The IAEA notes that a key mechanism in the safe implementation of LTO is to ensure that the official oversight of any life extension plan is efficient and effective. It states that, ‘regulatory bodies need to be prepared to perform the safety oversight of ageing management throughout all stages of the lifetime’. This is where we hit yet another snag.
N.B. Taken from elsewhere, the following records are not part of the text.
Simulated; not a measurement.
{"formula": "Ta4SiP", "space_group": "P4/mcc", "property": "Bader charges", "method": {"name": "r²SCAN, with Bader's analysis of the density", "program": "our DFT code", "known_error": "In our tests on over 100 crystals, our DFT code's and VASP's mean charges of an element differed by 0.01 e in the median, and by about 0.3 e at most, in perchlorates, where our DFT code's match a calculation with all the electrons."}, "notes": ["A Bader charge is not an oxidation state: in a salt it's usually smaller, and in an alloy it also counts how the atoms share the space.", "Our own script averages the atoms' charges, and gives any maximum of the density on a bond between two like atoms of a non-metal or metalloid to those atoms.", "Electrons between the atoms, as in an electride, count as an atom's unless the density has a maximum there.", "The values leave out spin–orbit coupling."], "structure": {"cell": {"a": 6.069, "c": 5.118}, "sites": [["Ta", "8m", 0.1689, 0.3391, 0], ["Si", "2a", 0, 0, 0.25], ["P", "2c", 0.5, 0.5, 0.25]], "relaxed_in": "r²SCAN", "starting_structure": "a calculated one from the Alexandria database"}, "values": {"mean_charges_e": {"Ta": 0.73, "Si": -1.33, "P": -1.59}, "mean_basin_volumes_Å3": {"Ta": 15.6, "Si": 16.1, "P": 15.8}}, "ground_state": {"method": "r²SCAN", "program": "our DFT code", "energy_above_hull_meV_per_atom": 71, "magnetic_order": "none"}, "run_times": {"this_property": ["Our DFT code, r²SCAN single point with Bader charges (12 atoms, 448 k-points): 49 s on 4 vCPUs (AMD EPYC)."]}}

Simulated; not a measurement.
{"formula": "PtCOI2", "space_group": "C2/c", "property": "electric field gradients and quadrupole couplings", "method": {"name": "r²SCAN+rVV10", "program": "dft", "known_error": "In our tests on 74 crystals, 83 quadrupole couplings of various elements lay typically 10% from the measured ones, and within 25% four times in five, though small ones can be far off."}, "notes": ["The gradients are for atoms at rest. Vzz is the tensor's principal value of largest size. A coupling is the size of eQVzz/h, for the isotope's tabulated quadrupole moment Q (Stone, IAEA, INDC(NDS)-0833, 2021). A site's number counts its element's sites in the structure's order.", "Spin–orbit coupling is left out, which can move the gradients at and beside Pt and I. In our tests it moved some heavy elements' by next to nothing, and Bi's in Bi₂Se₃ by over half."], "caution": "The crystal's structure or ground state is in some doubt; see the notes after the results.", "values": {"sites": {"Pt": {"Vzz_1e21_V_per_m2": null}, "C": {"Vzz_1e21_V_per_m2": -6.24, "asymmetry": 0.05}, "O": {"Vzz_1e21_V_per_m2": -1.88, "asymmetry": 0.24, "isotope": "17O", "quadrupole_coupling_size_MHz": 1.16, "highest_NQR_line_MHz": 0.345}, "I1": {"Vzz_1e21_V_per_m2": -60.5, "asymmetry": 0.44, "Vzz_axis": "at 90° to its shortest bond (to Pt)", "isotope": "127I", "quadrupole_coupling_size_MHz": 1006, "highest_NQR_line_MHz": 292}, "I2": {"Vzz_1e21_V_per_m2": 90.4, "asymmetry": 0.05, "Vzz_axis": "towards a neighbouring Pt", "isotope": "127I", "quadrupole_coupling_size_MHz": 1504, "highest_NQR_line_MHz": 451}}}, "structure": {"cell": {"a": 10.645, "b": 8.837, "c": 12.904, "beta": 111.9}, "sites": [["Pt", "8f", 0.1782, 0.0886, 0.0782], ["C", "8f", 0.1461, 0.4327, 0.9143], ["O", "8f", 0.0365, 0.4452, 0.9063], ["I", "8f", 0.0708, 0.1235, 0.4253], ["I", "8f", 0.2391, 0.1927, 0.7739]], "relaxed_in": "r²SCAN+rVV10", "starting_structure": "a calculated one from the Materials Project"}, "ground_state": {"method": "r²SCAN+rVV10", "program": "dft", "energy_above_hull_meV_per_atom": 115, "magnetic_order": "none"}, "notes_on_the_results": {"notes": ["In 10²¹ V/m², Vzz comes out as −13.6 (asymmetry 0.32) at Pt. That isn't given as a value, since it's what is left of large parts that cancel, on which our codes have disagreed.", "By Löwdin's projections, I1's p orbital along the axis of Vzz holds 1.96 electrons, and the two across it 1.57 each on average; I2's p orbital along the axis of Vzz holds 1.38 electrons, and the two across it 1.96 each on average. These counts move charge from anions to cations, so they compare only between sites with like neighbours, and to about 0.03 electron. In our tests such counts followed large changes of a gradient, but not always those of about 10%.", "The remaining notes are on the crystal's structure and ground state.", "In our tests on crystals of molecules, so narrow a gap in r²SCAN+rVV10 was typically 25 to 40% narrower than HSE06's."]}, "run_times": {"this_property": ["r²SCAN+rVV10 single point with electric field gradients (20 atoms, 72 k-points): 15 s on 16 vCPUs (Intel Xeon).", "r²SCAN+rVV10 single point (20 atoms, 72 k-points): 18 s on 16 vCPUs (Intel Xeon).", "Together these used 8.8 vCPU-minutes."]}}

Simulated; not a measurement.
{"formula": "K2PdBr2Cl4", "space_group": "I4/mmm", "property": "electric field gradients and quadrupole couplings", "method": {"name": "r²SCAN+rVV10", "program": "dft", "known_error": "In our tests on 74 crystals, 83 quadrupole couplings of various elements lay typically 10% from the measured ones, and within 25% four times in five, though small ones can be far off."}, "notes": ["The gradients are for atoms at rest. Vzz is the tensor's principal value of largest size. A coupling is the size of eQVzz/h, for the isotope's tabulated quadrupole moment Q (Stone, IAEA, INDC(NDS)-0833, 2021)."], "caution": "The crystal's structure or ground state is in some doubt; see the notes after the results.", "structure": {"cell": {"a": 6.951, "c": 9.818}, "sites": [["K", "4d", 0, 0.5, 0.25], ["Pd", "2a", 0, 0, 0], ["Br", "4e", 0, 0, 0.2516], ["Cl", "8h", 0.2366, 0.2366, 0]], "relaxed_in": "r²SCAN+rVV10", "starting_structure": "a calculated one from the Alexandria database"}, "values": {"sites": {"K": {"Vzz_1e21_V_per_m2": 0.187, "asymmetry": 0.0, "isotope": "39K", "quadrupole_coupling_size_MHz": 0.272, "highest_NQR_line_MHz": 0.136}, "Pd": {"Vzz_1e21_V_per_m2": null}, "Br": {"Vzz_1e21_V_per_m2": 55.8, "asymmetry": 0.0, "isotope": "79Br", "quadrupole_coupling_size_MHz": 416, "highest_NQR_line_MHz": 208}, "Cl": {"Vzz_1e21_V_per_m2": 26.1, "asymmetry": 0.01, "Vzz_axis": "at right angles to c (towards a neighbouring Pd)", "isotope": "35Cl", "quadrupole_coupling_size_MHz": 51.5, "highest_NQR_line_MHz": 25.7}}}, "ground_state": {"method": "r²SCAN+rVV10", "program": "dft", "energy_above_hull_meV_per_atom": 6, "magnetic_order": "none"}, "notes_on_the_results": {"notes": ["In 10²¹ V/m², Vzz comes out as +0.24 (asymmetry 0.00) at Pd. That isn't given as a value, since it's what is left of large parts that cancel, on which our codes have disagreed.", "Among the atoms of Cl, Vzz lies along 2 different directions.", "By Löwdin's projections, Cl's p orbital along the axis of Vzz holds 1.53 electrons, and the two across it 1.96 each on average. These counts move charge from anions to cations, so they compare only between sites with like neighbours, and to about 0.03 electron. In our tests such counts followed large changes of a gradient, but not always those of about 10%.", "The remaining notes are on the crystal's structure and ground state.", "In our tests on compounds of Rh, Ir, Pd, Pt or Au with oxygen or a halogen, so narrow a gap in r²SCAN+rVV10 was typically 45 to 65% narrower than HSE06's, which may itself be too wide."]}, "run_times": {"this_property": ["r²SCAN+rVV10 single point with electric field gradients (9 atoms, 192 k-points): 7 s on 4 vCPUs (AMD EPYC).", "r²SCAN+rVV10 single point (9 atoms, 192 k-points): 11 s on 4 vCPUs (AMD EPYC).", "Together these used 72 vCPU-seconds."]}}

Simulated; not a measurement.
{"formula": "Ca2Ir3AlSi4", "space_group": "P-4m2", "property": "band gap", "method": {"name": "HSE06, without phonons or spin–orbit coupling", "program": "dft", "known_error": "In our tests HSE06 closed several narrow gaps, of up to 0.3 eV, and an optical one of 0.75 eV. A zero can also be false where the real crystal has a lower symmetry."}, "structure": {"cell": {"a": 4.032, "c": 10.437}, "sites": [["Ca", "2g", 0, 0.5, 0.2537], ["Ir", "1a", 0, 0, 0], ["Ir", "2g", 0, 0.5, 0.6248], ["Al", "1b", 0.5, 0.5, 0], ["Si", "1c", 0.5, 0.5, 0.5], ["Si", "1d", 0, 0, 0.5], ["Si", "2g", 0, 0.5, 0.8575]], "relaxed_in": "r²SCAN", "starting_structure": "a calculated one from the Alexandria database"}, "values": {"band_gap_eV": 0.0, "band_gap_with_spin_orbit_eV": null}, "ground_state": {"method": "r²SCAN", "program": "dft", "energy_above_hull_meV_per_atom": 79, "band_gap_eV": 0.0, "band_gap_with_spin_orbit_eV": 0.0, "magnetic_order": "none"}, "notes_on_the_results": {"notes": ["HSE06 with spin–orbit coupling wasn't run, since so plain a metal would have no gap with it either."]}, "run_times": {"this_property": ["HSE06 single point with band energies (10 atoms, 147 k-points, bands at 10 k-points): 32 s on 16 vCPUs (AMD EPYC)."]}}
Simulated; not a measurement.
{"formula": "CuIn2GeO6", "space_group": "P1", "property": "Bader charges", "method": {"name": "r²SCAN+U (U = 3 eV on Cu), with Bader's analysis of the density", "program": "our DFT code", "known_error": "In our tests on over 100 crystals, our DFT code's and VASP's mean charges of an element differed by 0.01 e in the median, and by about 0.3 e at most, in perchlorates, where our DFT code's match a calculation with all the electrons."}, "notes": ["A Bader charge is not an oxidation state: in a salt it's usually smaller, and in an alloy it also counts how the atoms share the space.", "Our own script averages the atoms' charges, and gives any maximum of the density on a bond between two like atoms of a non-metal or metalloid to those atoms.", "The remaining notes are on the crystal's structure and ground state.", "In our tests on ten oxides and oxychlorides of divalent Cu, the gap in r²SCAN with a U missed measured ones by 0.4 eV on average, and was from 1.0 too narrow to 0.4 too wide.", "r²SCAN+U can choose the wrong magnetic order, or give one to a crystal that really has none."], "structure": {"cell": {"a": 5.149, "b": 5.296, "c": 5.415, "alpha": 62.66, "beta": 89.82, "gamma": 61.66}, "sites": [["Cu", "1a", 0, 0, 0], ["In", "1a", 0.2155, 0.5556, 0.6475], ["In", "1a", 0.7306, 0.5435, 0.1621], ["Ge", "1a", 0.5088, 0.9765, 0.5246], ["O", "1a", 0.1525, 0.0699, 0.3098], ["O", "1a", 0.2992, 0.0693, 0.8022], ["O", "1a", 0.4226, 0.4089, 0.3389], ["O", "1a", 0.6125, 0.527, 0.7816], ["O", "1a", 0.7796, 0.8286, 0.3127], ["O", "1a", 0.8833, 0.8161, 0.8081]], "relaxed_in": "r²SCAN+U (U = 3 eV on Cu)", "starting_structure": "a calculated one from the Alexandria database"}, "values": {"mean_charges_e": {"Cu": 1.24, "In": 1.98, "Ge": 2.5, "O": -1.28}, "mean_basin_volumes_Å3": {"Cu": 9.3, "In": 11.9, "Ge": 6.3, "O": 12.0}}, "ground_state": {"method": "r²SCAN+U", "program": "our DFT code", "energy_above_hull_meV_per_atom": 66, "magnetic_order": "antiferromagnetic"}, "run_times": {"this_property": ["Our DFT code, r²SCAN+U single point with Bader charges (20 atoms, 196 k-points, spin-polarised): 1.7 min on 16 vCPUs (AMD EPYC)."]}}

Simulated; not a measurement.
{"formula": "Ba5In", "space_group": "C2/m", "property": "magnetic ground state among collinear orders", "method": {"name": "r²SCAN", "program": "dft", "known_error": "On metals with no moment on V to Ni or in an f shell in our tests, it told rightly whether a magnet has a net moment or is an antiferromagnet in 4 of 7, gave moments to 7 of 18 that have no magnetic order, and made weak magnets' moments several times too large. Its competing phases and elements may have used any of our builds. Put on one zero, their energies agreed within 0.13 meV per atom in nine of ten, but about one magnetic run in fifty ended in another state."}, "notes": ["The moments are spins alone, and a site's is that within a sphere whose radius is about 0.4 of its atom's shortest bond.", "A label such as Ba1 counts that element's sites, in the structure's order."], "caution": "Some of these results are doubtful; see the notes after them.", "values": {"magnetic_order": "antiferromagnetic", "kind_of_order_is_decided_in_this_method": false, "net_moment_μB_per_formula_unit": 0.0, "site_moments_μB": {"Ba1": [0.17, -0.17], "Ba3": [0.1, -0.1]}, "list_of_orders": [{"order": "the ground state's order (spins opposed in all of the Ba1–Ba1 pairs at 8.09 Å and none at 10.70 Å)", "energy_meV_per_magnetic_atom": -30}, {"order": "weak moments", "energy_meV_per_magnetic_atom": -19.3}, {"order": "spins opposed in all of the Ba1–Ba1 pairs at 8.09 Å and all at 10.70 Å", "energy_meV_per_magnetic_atom": -1.0}, {"order": "parallel spins (0.4 μB on Ba)", "energy_meV_per_magnetic_atom": 0}]}, "structure": {"cell": {"a": 15.44, "b": 4.479, "c": 10.846, "beta": 113.97}, "sites": [["Ba", "2a", 0, 0, 0], ["Ba", "4i", 0.3412, 0, 0.2283], ["Ba", "4i", 0.371, 0, 0.6268], ["In", "2c", 0, 0, 0.5]], "relaxed_in": "r²SCAN", "starting_structure": "a calculated one from the Alexandria database"}, "ground_state": {"method": "r²SCAN", "program": "dft", "energy_above_hull_meV_per_atom": 24}, "notes_on_the_results": {"notes": ["By their coarse meshes of k-points, the list's energies can be several meV off.", "The magnetic order is undecided, since the lowest states are too close to rank with confidence. The values are for one of them. Spins are parallel out to 4.48 Å, and opposed in all of the Ba3–Ba3 pairs at 5.69 Å and in none of the Ba1–Ba3 pairs at 6.88 Å. DFT often gives a metal weak moments that the real one lacks, so this one's may not be real.", "This is the lowest state found from six collinear starts. The list's distances and energies, per magnetic atom, are from rougher runs with fewer k-points, on the structure to which parallel spins first relaxed. With the two compared states relaxed and with the full k-points, this state lies 3.4 meV per magnetic atom below parallel spins. The list leaves out the state without moments, which lies at +30. The atoms that count as magnetic here are 3/5 of the Ba.", "The list's differences are far larger than the final runs', so its states probably have other fillings of the orbitals, and those differences aren't couplings of the spins."]}}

The institution tasked with this critical job in South Africa, the National Nuclear Regulator (NNR), appears not to be up to the task. Unlike in other countries, the NNR in South Africa is not an independent body as it is directly responsible to the Minister of Energy. The very same Minister who is currently tasked with promoting nuclear power in South Africa. This obvious conflict of interest has been critiqued by the IAEA since 2011 when it noted that it was of the ‘view that the separation between the regulatory functions and the promotional activities is not adequate, thus calling into question the effective independence of the NNR’. It should therefore come as no surprise that the current NNR board has no civil society representation (for the second time in recent years), a serious breach of NNR regulations.

Given Eskom’s ongoing financial and management crises and the ineffectiveness of nuclear oversight in South Africa, it is clearly high time that plans to extend the life of Koeberg are shelved in the interests of current and futures generations of South Africans who would pay a massive price if a major accident occurred just 25 kilometres from Cape Town at Koeberg.